Border Timbers attributed depressed output to rolling blackouts among other challenges.

“The reduction in sales volume was mainly driven by low production volume as a result of power outages as well as the extended rainy season that affected harvesting (of timber) operations,” the firm noted in a report for the third quarter ended March 31, 2022.

Starafrica Corporation, the firm that deals in a variety of businesses, moved to address the power crisis by securing a dedicated power line during the first quarter ended June 30, 2022.

It said its sugar milling plant was among the worst affected by blackouts.

“Power and steam supply constraints were the main causes of the reduced throughput at the refinery, as they negatively impacted plant uptime,” the firm said in a trading update.

“Consequently, the reduced production led to a 3% decrease in sales volumes when compared with the prior year. The business has since installed a 11kV (kilovolt) dedicated power supply line, procured a 1 000kVA generator and electrical cables to augment power supply,” Starafrica Corporation said.

It said along with investments into power supply, the firm was finalising an overhaul of its boilers to scale up production.

“An overhaul programme on two of the five boilers is nearing completion. These initiatives are expected to result in a significant improvement in production. Production and sales volumes for Country Choice Foods have improved significantly due to the commissioning of an automatic syrup filling machine, a more robust competitive pricing strategy, as well as the introduction of new product lines namely baking powder, raisins and cocoa powder,” the firm said.

“This resulted in notable increases in sales and production volumes by 81% and 68%, respectively, from the prior year comparative period.”

Ariston announced that the power cuts increased substantially during the period, while seed technology outfit, Seed Co said it was also affected by power cuts.

In an interview with businessdigest, Confederation of Zimbabwe Industries (CZI) president Kurai Matsheza said the manufacturing sector was badly affected.

He said Zimbabwe must pay up outstanding debts to regional suppliers to access power imports.

“The power problems are hitting all sectors of the economy,” the CZI boss said.

“These problems are arising from the depressed generation at Hwange due to aged plants, the unplanned outage at Kariba arising from the failure of a thrust bearing on a new unit and the inability to pay for imports timeously due to shortages of United States dollars.”

He added that the solution to the crisis was to quickly bring on-stream units 7 & 8 at Hwange.

Chamber of Mines of Zimbabwe CEO, Isaac Kwesu said mining companies had not been spared from the power supply deficit.
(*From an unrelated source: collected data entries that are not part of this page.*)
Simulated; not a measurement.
{"formula": "LaAu2", "space_group": "P6/mmm", "property": "plasma frequency and Fermi velocity", "method": {"name": "r²SCAN", "program": "The DFT code and BoltzTraP2 26.3.1", "known_error": "In our tests on 28 metals, its plasma frequencies missed the measured ones by 13% in the median and were mostly too high, most of all in the magnets Fe and FeSn, at 1.7 and 2.6 times the measured."}, "notes": ["BoltzTraP2 interpolated the bands from 520 irreducible k-points. The sums over the Fermi surface are at 300 K, without spin–orbit coupling. The plasma frequency is Drude's, unscreened. All electrons are taken to have one mean free path λ, which isn't calculated. Correlations that make electrons heavier are left out."], "structure": {"cell": {"a": 4.757, "c": 3.721}, "sites": [["La", "1a", 0, 0, 0], ["Au", "2d", "1/3", "2/3", 0.5]], "relaxed_in": "r²SCAN", "starting_structure": "a calculated one from the Alexandria database"}, "values": {"plasma_frequency_eV": 4.97, "rms_fermi_velocity_1e5_m_per_s": 5.69, "resistivity_times_mean_free_path_1e-16_ohm_m2": 12.3, "lowest_plasma_frequency_eV": 4.23, "highest_plasma_frequency_eV": 5.3, "resistivity_times_mean_free_path_along_best_axis_1e-16_ohm_m2": 10.9, "resistivity_times_mean_free_path_along_worst_axis_1e-16_ohm_m2": 16.5}, "ground_state": {"method": "r²SCAN", "program": "dft", "energy_above_hull_meV_per_atom": 0, "magnetic_order": "none"}, "notes_on_the_results": {"notes": ["The plasma frequency is 5.30 eV in the ab plane and 4.23 along c, with a root mean square of 4.97. On their own k-mesh, these sums have 0.71 states per eV and atom at the Fermi level.", "The resistivity times λ is 10.9 × 10⁻¹⁶ Ω m² in the ab plane and 16.5 along c, with a harmonic mean of 12.3.", "The remaining notes are on the crystal's structure and ground state.", "The crystal's relaxation began in space group C2/m with 6 atoms in the primitive cell, and ended within 0.03 Å of the higher symmetry of space group P6/mmm."]}, "run_times": {"this_property": ["r²SCAN single point with band energies, 5 runs (3 atoms, 704 k-points): from 6 s (bands at 240 k-points) to 15 s (bands at 98 k-points) on 4 vCPUs, summing to 48 s.", "BoltzTraP2, band interpolation and Boltzmann transport, 3 runs (3 atoms, 3 bands): from 10 s (520 irreducible k-points) to 14 s (240 irreducible k-points) on 4 vCPUs (AMD EPYC), summing to 36 s.", "Together these used 5.6 vCPU-minutes."]}}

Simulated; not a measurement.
{"formula": "La2Ru2Ga2B", "space_group": "C2/m", "property": "Bader charges", "method": {"name": "r²SCAN, with Bader's analysis of the density", "program": "our DFT code", "known_error": "In our tests on over 100 crystals, our DFT code's and VASP's mean charges of an element differed by 0.01 e in the median, and by about 0.3 e at most, in perchlorates, where our DFT code's match a calculation with all the electrons."}, "notes": ["A Bader charge is not an oxidation state: in a salt it's usually smaller, and in an alloy it also counts how the atoms share the space.", "Our own script averages the atoms' charges, and gives any maximum of the density on a bond between two like atoms of a non-metal or metalloid to those atoms.", "Electrons between the atoms, as in an electride, count as an atom's unless the density has a maximum there."], "structure": {"cell": {"a": 10.938, "b": 4.475, "c": 7.578, "beta": 131.19}, "sites": [["La", "4i", 0.4425, 0, 0.1817], ["Ru", "4i", 0.2069, 0, 0.3191], ["Ga", "4i", 0.1654, 0, 0.61], ["B", "2a", 0, 0, 0]], "relaxed_in": "r²SCAN", "starting_structure": "a calculated one from the Alexandria database"}, "values": {"mean_charges_e": {"La": 1.5, "Ru": -1.01, "Ga": -0.33, "B": -0.33}, "mean_basin_volumes_Å3": {"La": 22.5, "Ru": 21.7, "Ga": 19.4, "B": 12.3}}, "ground_state": {"method": "r²SCAN", "program": "our DFT code", "energy_above_hull_meV_per_atom": 38, "magnetic_order": "none"}, "run_times": {"this_property": ["Our DFT code, r²SCAN single point with Bader charges (7 atoms, 672 k-points): 6 s on 16 vCPUs (AMD EPYC)."]}}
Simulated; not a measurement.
{"formula": "La2Cu2Zn15", "space_group": "R-3m", "property": "plasma frequency and Fermi velocity", "method": {"name": "r²SCAN", "program": "The DFT code and BoltzTraP2 26.3.1", "known_error": "In our tests on 28 metals, its plasma frequencies missed the measured ones by 13% in the median and were mostly too high, most of all in the magnets Fe and FeSn, at 1.7 and 2.6 times the measured."}, "notes": ["BoltzTraP2 interpolated the bands from 12546 irreducible k-points. The sums over the Fermi surface are at 300 K, without spin–orbit coupling. The plasma frequency is Drude's, unscreened. All electrons are taken to have one mean free path λ, which isn't calculated. Correlations that make electrons heavier are left out."], "structure": {"cell": {"a": 8.953, "c": 13.164}, "sites": [["La", "6c", 0, 0, 0.3374], ["Cu", "6c", 0, 0, 0.099], ["Zn", "9d", 0.5, 0, 0.5], ["Zn", "18f", 0.2827, 0, 0], ["Zn", "18h", 0.1662, 0.8338, 0.489]], "relaxed_in": "r²SCAN", "starting_structure": "a calculated one from the Alexandria database"}, "values": {"plasma_frequency_eV": 3.65, "rms_fermi_velocity_1e5_m_per_s": 4.49, "resistivity_times_mean_free_path_1e-16_ohm_m2": 18.3, "lowest_plasma_frequency_eV": 3.51, "highest_plasma_frequency_eV": 3.9, "resistivity_times_mean_free_path_along_best_axis_1e-16_ohm_m2": 16.3, "resistivity_times_mean_free_path_along_worst_axis_1e-16_ohm_m2": 19.5}, "ground_state": {"method": "r²SCAN", "program": "dft", "energy_above_hull_meV_per_atom": 34, "magnetic_order": "none"}, "notes_on_the_results": {"notes": ["The plasma frequency is 3.51 eV in the ab plane and 3.90 along c, with a root mean square of 3.65. On their own k-mesh, these sums have 0.41 states per eV and atom at the Fermi level.", "The resistivity times λ is 19.5 × 10⁻¹⁶ Ω m² in the ab plane and 16.3 along c, with a harmonic mean of 18.3."]}, "run_times": {"this_property": ["r²SCAN single point with band energies, 24 runs (19 atoms, 175 k-points): from 16 s (bands at 44 k-points) to 2.7 min (bands at 1,394 k-points) on 16 vCPUs, summing to 36 min.", "BoltzTraP2, band interpolation and Boltzmann transport, 5 runs (19 atoms, 6 bands): from 3 s (44 irreducible k-points) to 15 s (1,572 irreducible k-points) on 4 vCPUs (AMD EPYC), summing to 32 s.", "BoltzTraP2, band interpolation and Boltzmann transport, 2 runs (19 atoms, 6 bands): 65 s (3,984 irreducible k-points) and 17 min (12,546 irreducible k-points) on 32 vCPUs (AMD EPYC).", "Together these used 20 vCPU-hours."]}}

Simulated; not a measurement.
{"formula": "CaRuIrB2", "space_group": "I-4m2", "property": "orbital make-up of the electronic states", "method": {"name": "r²SCAN, with Löwdin's projections of the states", "program": "our DFT code", "known_error": "In our tests on 61 crystals, our DFT code and VASP agreed within 0.05 eV on a centre and 1 point on a share nine times in ten, but another choice of orbitals often changes a share by 10 to 60% of itself, and typically moves a centre by 0.1 eV, or by 0.3 for an early metal's d and 0.7 for a metal's p."}, "notes": ["Our DFT code projects the states on free atoms' orbitals, made orthogonal by Löwdin's method, and our own script averages over energy, so counts and shares are approximate.", "A shell's centre is the mean energy of the middle 80% of its filled states, over all its element's atoms, and its marks are the means around their 10% and 90% points. Its count includes its share of the bonds, so a formally empty shell has one too.", "Energies are from the Fermi level, and states are counted down to −12 eV, or −17 for B 2p. A shell may have gaps between its marks, so its centre is a mean and needn't be a level. Weight in a distant band can pull a mark far out, and the centre too.", "Densities of states are of both spins, and are converged to about 5%, except beside narrow peaks and in dips. Those at the Fermi level are averaged over about 0.1 eV, so beside a steep edge they take in its tail.", "The rest of the states lies in shells that aren't named, such as most elements' outer s, or in no orbital, as between the atoms. Most metals' empty p shells aren't projected on, so their neighbours' counts and shares take in part of that weight.", "The empty d shell of Ca is projected on for the shares, and not for the counts.", "The d shell of Ca is wide enough to take in part of the neighbours' states, so its weight at the Fermi level can be too high.", "These states are calculated without spin–orbit coupling, which would split Ir 5d."], "structure": {"cell": {"a": 3.971, "c": 9.781}, "sites": [["Ca", "2a", 0, 0, 0], ["Ru", "2c", 0, 0.5, 0.25], ["Ir", "2d", 0, 0.5, 0.75], ["B", "4e", 0, 0, 0.3171]], "relaxed_in": "r²SCAN", "starting_structure": "a calculated one from the Alexandria database"}, "values": {"filled_shells": {"Ru 4d": {"electrons_per_atom": 7.4, "centre_eV": -2.96, "lower_mark_eV": -6.4, "upper_mark_eV": -0.9}, "Ir 5d": {"electrons_per_atom": 7.9, "centre_eV": -3.84, "lower_mark_eV": -6.8, "upper_mark_eV": -1.3}, "B 2p": {"electrons_per_atom": 2.4, "centre_eV": -4.06, "lower_mark_eV": -6.5, "upper_mark_eV": -1.8}}, "states_at_the_fermi_level_per_eV_per_atom": 0.29, "mean_states_per_eV_per_atom_in_ranges_from_the_fermi_level": {"−1.5 to 0 eV": 0.41, "−0.3 to 0 eV": 0.38, "0 to 0.3 eV": 0.26, "0 to 1.5 eV": 0.24}, "shares_at_the_fermi_level_percent": {"Ru 4d": 30, "B 2p": 25, "Ir 5d": 18, "Ca 3d": 15, "the rest": 12}, "states_at_the_fermi_level_per_eV_per_atom_of_its_element": {"Ca 3d": 0.21, "Ru 4d": 0.45, "Ir 5d": 0.27, "B 2p": 0.18}}, "ground_state": {"method": "r²SCAN", "program": "our DFT code", "energy_above_hull_meV_per_atom": 38, "magnetic_order": "none"}, "notes_on_the_results": {"notes": ["Within 1.5 eV of the Fermi level the density of states, per eV and atom and averaged over about 0.1 eV, is highest (0.58) at −0.95 eV. Within 1.5 eV of the Fermi level it is lowest (0.084) at +0.90 eV."]}, "run_times": {"this_property": ["Our DFT code, r²SCAN single point with density of states, 2 runs (5 atoms, 10×10×10 k-mesh, 18×18×18 k-mesh for the density of states): 37 to 38 s each on 4 vCPUs (AMD EPYC).", "Of these, the runs added for the analysis of the shells (methods run: r²SCAN) used 2.5 vCPU-minutes.", "Of these, the runs added for the analysis of the Fermi level (methods run: r²SCAN) used 2.5 vCPU-minutes.", "A calculation may also rest on runs that weren't added for it."]}}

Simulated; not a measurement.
{"formula": "CdGaAsS", "space_group": "R3m", "property": "surface energy and band edges", "of": {"face": "(0 1 -1 2)", "terminations": ["As, with S at 0.09 Å beneath it as cut", "CdGa, with S at 0.77 Å beneath it as cut"]}, "method": {"name": "r²SCAN on a slab", "program": "dft"}, "notes": ["The cut breaks 3.5 Cd–S (2.56 Å) and 3.5 Ga–As (2.46 Å) bonds per nm², for the two new faces together.", "The slab's two sides differ, so its energy and stress are their means, and any pair of numbers is in the order of the terminations.", "The slab is bare and stoichiometric. A learned potential (PET-OMat) chose its cut."], "caution": "Some of these results are doubtful; see the notes after them.", "values": {"mean_surface_energy_J_per_m2": null, "ionisation_energy_eV": null, "electron_affinity_eV": null}, "structure": {"cell": {"a": 4.05, "c": 20.212}, "sites": [["Cd", "3a", 0, 0, 0], ["Ga", "3a", 0, 0, 0.4996], ["As", "3a", 0, 0, 0.8709], ["S", "3a", 0, 0, 0.3844]], "relaxed_in": "r²SCAN", "starting_structure": "a calculated one, made by putting other elements into a structure from the Materials Project or the Crystallography Open Database and relaxing it with the learned potential PET-OMat", "slab": {"atoms": 56, "thickness_A": 23.2, "surface_cell": {"a": 7.13, "b": 8.1, "gamma": 90.0}}}, "ground_state": {"method": "r²SCAN", "program": "dft", "energy_above_hull_meV_per_atom": 12, "magnetic_order": "none"}, "notes_on_the_results": {"notes": ["As cut, the slab seems to have an electric field inside, from a polar cut or from charge that passes between its sides, and it wasn't relaxed. Another termination of this face needn't have one. Such a field tilts a slab's levels, and makes its energy depend on its thickness. So its figures are unreliable, and none is given as a value.", "The remaining notes are on the crystal's structure and ground state.", "At its size, the gap in r²SCAN is typically 20 to 40% too narrow, by our tests, and can be under half the real one."], "on_the_method": {"known_error": "None applies, since it gives no value."}}, "run_times": {"this_property": ["The learned potential PET-OMat, first guess at the structure, which DFT may not use (4 atoms): 9 s on 4 vCPUs (AMD EPYC).", "The learned potential PET-OMat, screening and relaxations of candidate slabs, 4 runs (at most 128 atoms): from 27 s (1 face) to 2.2 min (12 faces) on 16 vCPUs, summing to 4.4 min.", "r²SCAN relaxation in a fixed cell, 5 runs (cell with vacuum): from 25 s (16 atoms, 36 k-points, 6 steps) to 82 s (40 atoms, 16 k-points, 5 steps) on 16 vCPUs (AMD EPYC), summing to 5.0 min.", "r²SCAN single point, 9 runs: from 28 s (28 atoms, 16 k-points, cell with vacuum) to 3.2 min (56 atoms, 56 k-points, cell with vacuum) on 16 vCPUs (AMD EPYC), summing to 11 min.", "r²SCAN single point, 8 runs: from 15 s (4 atoms, 280 k-points) to 90 s (4 atoms, 2,128 k-points) on 4 vCPUs (AMD EPYC), summing to 5.5 min.", "r²SCAN single point with band energies, 2 runs (cell with vacuum): 75 s (40 atoms, 16 k-points, bands at 20 k-points) and 2.2 min (24 atoms, 112 k-points, bands at 32 k-points) on 16 vCPUs (AMD EPYC).", "r²SCAN single point with band energies (4 atoms, 196 k-points, bands at 1 k-point): 7 s on 4 vCPUs (AMD EPYC).", "HSE06 single point with band energies (4 atoms, 196 k-points, bands at 2 k-points): 26 s on 16 vCPUs (AMD EPYC).", "HSE06 single point, 2 runs (cell with vacuum): 5.2 min (16 atoms, 15 k-points) and 9.5 min (28 atoms, 9 k-points) on 16 vCPUs (AMD EPYC).", "Together these used 11 vCPU-hours.", "These runs were for 4 cuts of its faces together."]}}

“Most mining companies, specifically those not connected to dedicated power lines, continue to report power outages that have resulted in production stoppages and output losses,” Kwesu said.

“If the situation is not addressed some mining companies would miss their annual output targets.”

Kamungeremu noted that capacity utilisation was being affected by electricity outages.

“Zesa power cuts are really affecting industry capacity utilisation due to lost production during times when there is no power,” Kamungeremu told businessdigest.

“I have been talking to some of our members and some of them have experienced up to eight hours of continuous power cuts. That means if they don’t have alternative sources of power then that means production stops for those eight hours.

“Some have been saying they had to even send workers home because there was no power. I have been trying to get a figure of lost production that they have recorded.

“Some are just estimating that over 30% in production has been lost due to the power cuts.

“For those that have managed to put in place alternatives and are continuous on generators, the cost is prohibitive. What they are paying out on a daily basis to run the generators is just something else,” Kamungeremu added.